[Assigned task]
Using the email exchange below about backups and disk failure, answer these questions.
1. On what date and at what time was Sean's message sent?
2. What does Sean say it almost sounds like happened to the heads on the drive during shipping?
3. For about how many years had Ben Pfaff been doing nightly tape backups?

[Provided text]
Proof that lack of backups causes disk failure

Sean picasso@madflower.com
Mon, 8 Oct 2001 17:03:47 -0400 (EDT)


That almost sounds like the heads on the drive got jarred during shipping
and the problems are are just now creeping up on you because it was only
specific spots and you just started accessing them or the kernel just
realized there was a problem. I have had it happen a few times especially
with older drives and portables going through the airport scanners (or at
least the jarring of traveling with it.)

I just hope you didnt have too many new things on it.

Sean


On 8 Oct 2001, Ben Pfaff wrote:

> As many of you know, I do nightly tape backups, and had for the
> last 4 years or so.  Or, at least, I did until I moved out here,
> because my tape drive hasn't been shipped to me yet.  I figured
> that the chances of anything going wrong in the meantime were
> small.

[Record set]
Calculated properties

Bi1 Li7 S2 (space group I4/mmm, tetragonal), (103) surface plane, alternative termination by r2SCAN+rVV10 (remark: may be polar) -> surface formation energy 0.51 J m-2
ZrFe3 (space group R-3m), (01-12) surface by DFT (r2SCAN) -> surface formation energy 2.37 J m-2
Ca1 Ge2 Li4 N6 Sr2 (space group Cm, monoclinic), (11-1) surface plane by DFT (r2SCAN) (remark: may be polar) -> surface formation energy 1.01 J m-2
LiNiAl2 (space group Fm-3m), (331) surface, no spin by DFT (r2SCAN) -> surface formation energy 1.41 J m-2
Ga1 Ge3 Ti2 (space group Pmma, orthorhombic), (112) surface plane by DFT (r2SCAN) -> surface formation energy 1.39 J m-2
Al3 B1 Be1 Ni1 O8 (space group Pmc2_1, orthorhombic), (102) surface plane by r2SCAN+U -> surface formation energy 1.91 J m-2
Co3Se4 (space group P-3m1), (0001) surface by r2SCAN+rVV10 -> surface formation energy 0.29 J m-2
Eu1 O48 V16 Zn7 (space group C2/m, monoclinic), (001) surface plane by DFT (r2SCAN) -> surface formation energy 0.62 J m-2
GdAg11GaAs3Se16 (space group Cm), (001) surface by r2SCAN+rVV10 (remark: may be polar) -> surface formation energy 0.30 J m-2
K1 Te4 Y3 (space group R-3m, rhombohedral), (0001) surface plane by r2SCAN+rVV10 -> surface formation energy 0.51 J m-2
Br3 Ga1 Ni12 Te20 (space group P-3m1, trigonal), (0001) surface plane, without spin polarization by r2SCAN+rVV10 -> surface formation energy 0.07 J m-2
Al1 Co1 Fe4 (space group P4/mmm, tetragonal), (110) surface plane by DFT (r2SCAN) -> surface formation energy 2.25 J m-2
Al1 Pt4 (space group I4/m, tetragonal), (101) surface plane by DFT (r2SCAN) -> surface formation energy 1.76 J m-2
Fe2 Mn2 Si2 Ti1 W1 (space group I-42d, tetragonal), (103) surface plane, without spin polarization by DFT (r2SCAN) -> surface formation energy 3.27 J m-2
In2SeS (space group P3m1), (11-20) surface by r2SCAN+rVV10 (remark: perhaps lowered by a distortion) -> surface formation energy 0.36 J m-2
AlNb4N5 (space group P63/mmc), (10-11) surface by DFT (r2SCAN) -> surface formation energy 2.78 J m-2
---
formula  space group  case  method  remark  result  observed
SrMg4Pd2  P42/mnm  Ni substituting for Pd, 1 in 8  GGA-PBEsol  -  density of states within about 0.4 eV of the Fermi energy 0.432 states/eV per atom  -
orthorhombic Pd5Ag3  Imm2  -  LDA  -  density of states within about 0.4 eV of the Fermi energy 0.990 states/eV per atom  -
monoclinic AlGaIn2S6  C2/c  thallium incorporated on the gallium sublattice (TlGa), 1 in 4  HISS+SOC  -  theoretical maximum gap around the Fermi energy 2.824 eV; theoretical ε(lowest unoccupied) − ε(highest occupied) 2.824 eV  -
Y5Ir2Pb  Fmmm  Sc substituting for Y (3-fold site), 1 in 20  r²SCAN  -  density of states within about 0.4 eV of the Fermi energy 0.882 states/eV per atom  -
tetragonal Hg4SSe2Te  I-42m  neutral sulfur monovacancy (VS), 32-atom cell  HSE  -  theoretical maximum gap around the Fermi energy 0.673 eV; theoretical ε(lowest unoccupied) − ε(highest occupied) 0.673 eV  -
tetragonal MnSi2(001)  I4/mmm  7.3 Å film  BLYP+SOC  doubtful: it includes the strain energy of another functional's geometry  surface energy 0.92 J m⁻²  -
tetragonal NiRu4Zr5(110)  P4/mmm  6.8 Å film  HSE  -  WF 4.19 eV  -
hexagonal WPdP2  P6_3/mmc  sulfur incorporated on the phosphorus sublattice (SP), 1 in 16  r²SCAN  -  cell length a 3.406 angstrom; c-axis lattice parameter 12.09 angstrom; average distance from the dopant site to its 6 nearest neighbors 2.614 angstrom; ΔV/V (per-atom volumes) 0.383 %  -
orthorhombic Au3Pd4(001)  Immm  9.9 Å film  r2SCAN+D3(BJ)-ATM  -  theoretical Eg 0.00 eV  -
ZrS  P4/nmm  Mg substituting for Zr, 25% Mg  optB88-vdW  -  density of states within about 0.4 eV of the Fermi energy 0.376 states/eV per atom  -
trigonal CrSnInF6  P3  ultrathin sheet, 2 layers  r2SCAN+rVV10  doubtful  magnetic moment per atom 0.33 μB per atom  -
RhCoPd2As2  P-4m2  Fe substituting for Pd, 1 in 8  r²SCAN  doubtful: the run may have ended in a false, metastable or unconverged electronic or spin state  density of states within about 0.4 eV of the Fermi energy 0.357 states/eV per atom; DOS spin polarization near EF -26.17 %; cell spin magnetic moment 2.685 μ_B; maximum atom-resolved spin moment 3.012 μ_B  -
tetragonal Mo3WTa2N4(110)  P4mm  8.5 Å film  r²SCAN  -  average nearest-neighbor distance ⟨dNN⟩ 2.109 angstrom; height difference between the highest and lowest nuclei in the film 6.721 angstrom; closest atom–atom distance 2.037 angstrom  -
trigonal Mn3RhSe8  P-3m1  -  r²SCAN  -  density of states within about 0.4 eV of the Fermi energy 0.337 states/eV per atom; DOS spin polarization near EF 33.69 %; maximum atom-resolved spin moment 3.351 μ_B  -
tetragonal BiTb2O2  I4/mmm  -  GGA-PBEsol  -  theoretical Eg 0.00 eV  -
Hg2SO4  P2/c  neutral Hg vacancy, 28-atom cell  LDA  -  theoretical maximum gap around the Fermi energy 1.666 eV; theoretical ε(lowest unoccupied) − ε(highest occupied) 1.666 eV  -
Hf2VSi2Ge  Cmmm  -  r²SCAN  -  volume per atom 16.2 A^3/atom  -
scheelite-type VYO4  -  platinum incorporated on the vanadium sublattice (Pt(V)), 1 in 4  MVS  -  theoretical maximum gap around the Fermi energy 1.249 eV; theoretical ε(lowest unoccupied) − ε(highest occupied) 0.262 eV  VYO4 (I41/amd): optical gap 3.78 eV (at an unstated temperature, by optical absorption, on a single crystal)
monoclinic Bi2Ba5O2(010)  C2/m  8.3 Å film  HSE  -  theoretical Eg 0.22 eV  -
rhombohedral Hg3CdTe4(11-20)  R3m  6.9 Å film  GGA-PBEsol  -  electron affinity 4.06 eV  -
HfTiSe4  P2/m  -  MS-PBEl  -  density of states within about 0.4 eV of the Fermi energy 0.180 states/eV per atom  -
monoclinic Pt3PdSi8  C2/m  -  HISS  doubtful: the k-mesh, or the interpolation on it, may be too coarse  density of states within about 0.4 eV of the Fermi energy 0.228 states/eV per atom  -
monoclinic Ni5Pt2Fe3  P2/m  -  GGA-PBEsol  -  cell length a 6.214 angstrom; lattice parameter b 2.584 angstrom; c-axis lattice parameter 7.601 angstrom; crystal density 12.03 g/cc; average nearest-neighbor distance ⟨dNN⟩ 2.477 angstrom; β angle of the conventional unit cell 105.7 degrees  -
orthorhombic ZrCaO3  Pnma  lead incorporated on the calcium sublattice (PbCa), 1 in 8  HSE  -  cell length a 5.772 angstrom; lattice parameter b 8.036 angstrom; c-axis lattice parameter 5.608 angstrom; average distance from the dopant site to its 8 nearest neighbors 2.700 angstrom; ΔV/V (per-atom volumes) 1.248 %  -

[Result of this task]
1. Mon, 8 Oct 2001, at 17:03:47 -0400 (EDT)
2. They got jarred.
3. About 4 years